Iran is studying a rough draft of a deal to revive a 2015 nuclear agreement with major powers hammered out during talks in Vienna, its foreign minister said Saturday.

All sides have said the talks on bringing the United States back into the agreement after then-President Donald Trump’s 2018 walkout have reached a critical stage, and Iran’s chief negotiator Ali Bagheri has been back in Tehran for consultations.

Iran is “seriously reviewing [the] draft of the agreement,” Foreign Minister Hossein Amir-Abdollahian said on Twitter, adding he had spoken by phone with the European Union’s top diplomat Josep Borrel.

The EU has been acting as an intermediary between Iranian negotiators and a U.S. delegation in the absence of U.S. participation in face-to-face talks between Tehran and the remaining parties to the 2015 agreement.

We are “all trying to reach a good deal,” Amir-Abdollahian added. “Our red lines are made clear to western parties.
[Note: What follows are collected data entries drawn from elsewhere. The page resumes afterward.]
Relaxed structures: Hg2Zn3S5

In Hg2Zn3S5, every Zn atom was replaced by Be, Mg, Cu or Cd. Each began in the structure of Hg2Zn3S5, and the atoms and the lattice relaxed within its symmetry.

Hg2Zn3S5 (R3m), relaxed in r2SCAN (our DFT code):
{"group": "R3m", "cell": {"a": 3.933, "c": 49.201}, "sites": [["Hg", "3a", 0, 0, 0.7339], ["Hg", "3a", 0, 0, 0.8695], ["S", "3a", 0, 0, 0.0447], ["S", "3a", 0, 0, 0.3163], ["S", "3a", 0, 0, 0.5135], ["S", "3a", 0, 0, 0.7851], ["S", "3a", 0, 0, 0.9207], ["Zn", "3a", 0, 0, 0.2689], ["Zn", "3a", 0, 0, 0.4664], ["Zn", "3a", 0, 0, 0.9977]]}

Hg2Zn3S5 (R3m), relaxed in vdW-DF3-opt1 (Quantum ESPRESSO):
{"group": "R3m", "cell": {"a": 3.915, "c": 49.112}, "sites": [["Hg", "3a", 0, 0, 0.1303], ["Hg", "3a", 0, 0, 0.2659], ["S", "3a", 0, 0, 0.0792], ["S", "3a", 0, 0, 0.2148], ["S", "3a", 0, 0, 0.4866], ["S", "3a", 0, 0, 0.6837], ["S", "3a", 0, 0, 0.9555], ["Zn", "3a", 0, 0, 0.0024], ["Zn", "3a", 0, 0, 0.5337], ["Zn", "3a", 0, 0, 0.7311]]}

Hg2Zn3S5 (R3m), relaxed in r2SCAN+D4 (our DFT code):
{"group": "R3m", "cell": {"a": 3.916, "c": 49.065}, "sites": [["Hg", "3a", 0, 0, 0.1304], ["Hg", "3a", 0, 0, 0.266], ["S", "3a", 0, 0, 0.0793], ["S", "3a", 0, 0, 0.2149], ["S", "3a", 0, 0, 0.4865], ["S", "3a", 0, 0, 0.6838], ["S", "3a", 0, 0, 0.9554], ["Zn", "3a", 0, 0, 0.0024], ["Zn", "3a", 0, 0, 0.5337], ["Zn", "3a", 0, 0, 0.7311]]}

Hg2Zn3S5 (R3m), relaxed in HSEsol (our DFT code):
{"group": "R3m", "cell": {"a": 3.913, "c": 48.603}, "sites": [["Hg", "3a", 0, 0, 0.1309], ["Hg", "3a", 0, 0, 0.2663], ["S", "3a", 0, 0, 0.0796], ["S", "3a", 0, 0, 0.215], ["S", "3a", 0, 0, 0.486], ["S", "3a", 0, 0, 0.6836], ["S", "3a", 0, 0, 0.9547], ["Zn", "3a", 0, 0, 0.0022], ["Zn", "3a", 0, 0, 0.5337], ["Zn", "3a", 0, 0, 0.7314]]}

Hg2Zn3S5 (R3m), relaxed in LDA (SIESTA):
{"group": "R3m", "cell": {"a": 3.897, "c": 48.417}, "sites": [["Hg", "3a", 0, 0, 0.7338], ["Hg", "3a", 0, 0, 0.8692], ["S", "3a", 0, 0, 0.045], ["S", "3a", 0, 0, 0.3164], ["S", "3a", 0, 0, 0.5138], ["S", "3a", 0, 0, 0.7853], ["S", "3a", 0, 0, 0.9207], ["Zn", "3a", 0, 0, 0.2686], ["Zn", "3a", 0, 0, 0.4662], ["Zn", "3a", 0, 0, 0.9975]]}

Hg2Be3S5 (R3m), relaxed in PBEsol (our DFT code):
{"group": "R3m", "cell": {"a": 3.645, "c": 47.082}, "sites": [["Be", "3a", 0, 0, 0.0039], ["Be", "3a", 0, 0, 0.5335], ["Be", "3a", 0, 0, 0.7287], ["Hg", "3a", 0, 0, 0.1277], ["Hg", "3a", 0, 0, 0.2653], ["S", "3a", 0, 0, 0.0758], ["S", "3a", 0, 0, 0.2134], ["S", "3a", 0, 0, 0.4898], ["S", "3a", 0, 0, 0.6846], ["S", "3a", 0, 0, 0.9606]]}

Hg2Be3S5 (R3m), relaxed in r2SCAN+D4 (our DFT code):
{"group": "R3m", "cell": {"a": 3.652, "c": 47.404}, "sites": [["Be", "3a", 0, 0, 0.2715], ["Be", "3a", 0, 0, 0.4667], ["Be", "3a", 0, 0, 0.9962], ["Hg", "3a", 0, 0, 0.7348], ["Hg", "3a", 0, 0, 0.8724], ["S", "3a", 0, 0, 0.0392], ["S", "3a", 0, 0, 0.3153], ["S", "3a", 0, 0, 0.51], ["S", "3a", 0, 0, 0.7865], ["S", "3a", 0, 0, 0.9241]]}

Hg2Be3S5 (R3m), relaxed in HSE06 (our DFT code):
{"group": "R3m", "cell": {"a": 3.674, "c": 47.229}, "sites": [["Be", "3a", 0, 0, 0.2715], ["Be", "3a", 0, 0, 0.4667], ["Be", "3a", 0, 0, 0.9962], ["Hg", "3a", 0, 0, 0.7344], ["Hg", "3a", 0, 0, 0.872], ["S", "3a", 0, 0, 0.0395], ["S", "3a", 0, 0, 0.3154], ["S", "3a", 0, 0, 0.5103], ["S", "3a", 0, 0, 0.7865], ["S", "3a", 0, 0, 0.9241]]}

Hg2Be3S5 (R3m), relaxed in HSEsol (our DFT code):
{"group": "R3m", "cell": {"a": 3.644, "c": 46.883}, "sites": [["Be", "3a", 0, 0, 0.0038], ["Be", "3a", 0, 0, 0.5334], ["Be", "3a", 0, 0, 0.7287], ["Hg", "3a", 0, 0, 0.128], ["Hg", "3a", 0, 0, 0.2655], ["S", "3a", 0, 0, 0.076], ["S", "3a", 0, 0, 0.2135], ["S", "3a", 0, 0, 0.4896], ["S", "3a", 0, 0, 0.6845], ["S", "3a", 0, 0, 0.9603]]}

Hg2Mg3S5 (R3m), relaxed in PBEsol (our DFT code):
{"group": "R3m", "cell": {"a": 4.081, "c": 49.197}, "sites": [["Hg", "3a", 0, 0, 0.1323], ["Hg", "3a", 0, 0, 0.2669], ["Mg", "3a", 0, 0, 0.0018], ["Mg", "3a", 0, 0, 0.5342], ["Mg", "3a", 0, 0, 0.7328], ["S", "3a", 0, 0, 0.0807], ["S", "3a", 0, 0, 0.2152], ["S", "3a", 0, 0, 0.4842], ["S", "3a", 0, 0, 0.6831], ["S", "3a", 0, 0, 0.952]]}

Hg2Mg3S5 (R3m), relaxed in r2SCAN+D4 (our DFT code):
{"group": "R3m", "cell": {"a": 4.077, "c": 49.473}, "sites": [["Hg", "3a", 0, 0, 0.132], ["Hg", "3a", 0, 0, 0.2667], ["Mg", "3a", 0, 0, 0.0019], ["Mg", "3a", 0, 0, 0.5342], ["Mg", "3a", 0, 0, 0.7326], ["S", "3a", 0, 0, 0.0804], ["S", "3a", 0, 0, 0.2151], ["S", "3a", 0, 0, 0.4846], ["S", "3a", 0, 0, 0.6832], ["S", "3a", 0, 0, 0.9525]]}

Hg2Mg3S5 (R3m), relaxed in HSE06 (our DFT code):
{"group": "R3m", "cell": {"a": 4.092, "c": 49.589}, "sites": [["Hg", "3a", 0, 0, 0.7332], ["Hg", "3a", 0, 0, 0.8678], ["Mg", "3a", 0, 0, 0.2674], ["Mg", "3a", 0, 0, 0.4659], ["Mg", "3a", 0, 0, 0.9982], ["S", "3a", 0, 0, 0.0477], ["S", "3a", 0, 0, 0.3168], ["S", "3a", 0, 0, 0.5156], ["S", "3a", 0, 0, 0.7847], ["S", "3a", 0, 0, 0.9194]]}

Hg2Mg3S5 (R3m), relaxed in HSEsol (our DFT code):
{"group": "R3m", "cell": {"a": 4.063, "c": 49.091}, "sites": [["Hg", "3a", 0, 0, 0.1323], ["Hg", "3a", 0, 0, 0.2669], ["Mg", "3a", 0, 0, 0.0017], ["Mg", "3a", 0, 0, 0.5341], ["Mg", "3a", 0, 0, 0.7328], ["S", "3a", 0, 0, 0.0808], ["S", "3a", 0, 0, 0.2153], ["S", "3a", 0, 0, 0.4842], ["S", "3a", 0, 0, 0.6831], ["S", "3a", 0, 0, 0.952]]}

Hg2Cu3S5 (R3m), relaxed in PBEsol (our DFT code):
{"group": "R3m", "cell": {"a": 3.749, "c": 48.409}, "sites": [["Cu", "3a", 0, 0, 0.0037], ["Cu", "3a", 0, 0, 0.5339], ["Cu", "3a", 0, 0, 0.7308], ["Hg", "3a", 0, 0, 0.1279], ["Hg", "3a", 0, 0, 0.2647], ["S", "3a", 0, 0, 0.0775], ["S", "3a", 0, 0, 0.2143], ["S", "3a", 0, 0, 0.488], ["S", "3a", 0, 0, 0.6844], ["S", "3a", 0, 0, 0.9582]]}

Hg2Cu3S5 (R3m), relaxed in vdW-DF3-opt1 (Quantum ESPRESSO):
{"group": "R3m", "cell": {"a": 3.753, "c": 48.917}, "sites": [["Cu", "3a", 0, 0, 0.0037], ["Cu", "3a", 0, 0, 0.5338], ["Cu", "3a", 0, 0, 0.7306], ["Hg", "3a", 0, 0, 0.1275], ["Hg", "3a", 0, 0, 0.2644], ["S", "3a", 0, 0, 0.0773], ["S", "3a", 0, 0, 0.2143], ["S", "3a", 0, 0, 0.4883], ["S", "3a", 0, 0, 0.6846], ["S", "3a", 0, 0, 0.9587]]}

Hg2Cu3S5 (R3m), relaxed in r2SCAN+D4 (our DFT code):
{"group": "R3m", "cell": {"a": 3.763, "c": 48.75}, "sites": [["Cu", "3a", 0, 0, 0.0036], ["Cu", "3a", 0, 0, 0.5339], ["Cu", "3a", 0, 0, 0.7307], ["Hg", "3a", 0, 0, 0.1278], ["Hg", "3a", 0, 0, 0.2646], ["S", "3a", 0, 0, 0.0775], ["S", "3a", 0, 0, 0.2145], ["S", "3a", 0, 0, 0.488], ["S", "3a", 0, 0, 0.6845], ["S", "3a", 0, 0, 0.9583]]}

Hg2Cu3S5 (R3m), relaxed in HSE06 (our DFT code):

Ready to immediately conclude a good deal, should they show real will.”

The 2015 agreement, known formally as the Joint Comprehensive Plan of Action, provided Iran with relief from sanctions in return for strict limits to its nuclear activities.

Since Trump reimposed sanctions in 2018, Iran has gradually suspended its compliance with many of the restrictions it agreed to under the deal, something that it is now expected to reverse.

Amir-Abdollahian said Wednesday the talks had reached “a critical and important stage.”

He said he hoped the remaining “sensitive and important issues” would be resolved in the coming days “with realism from the Western side.”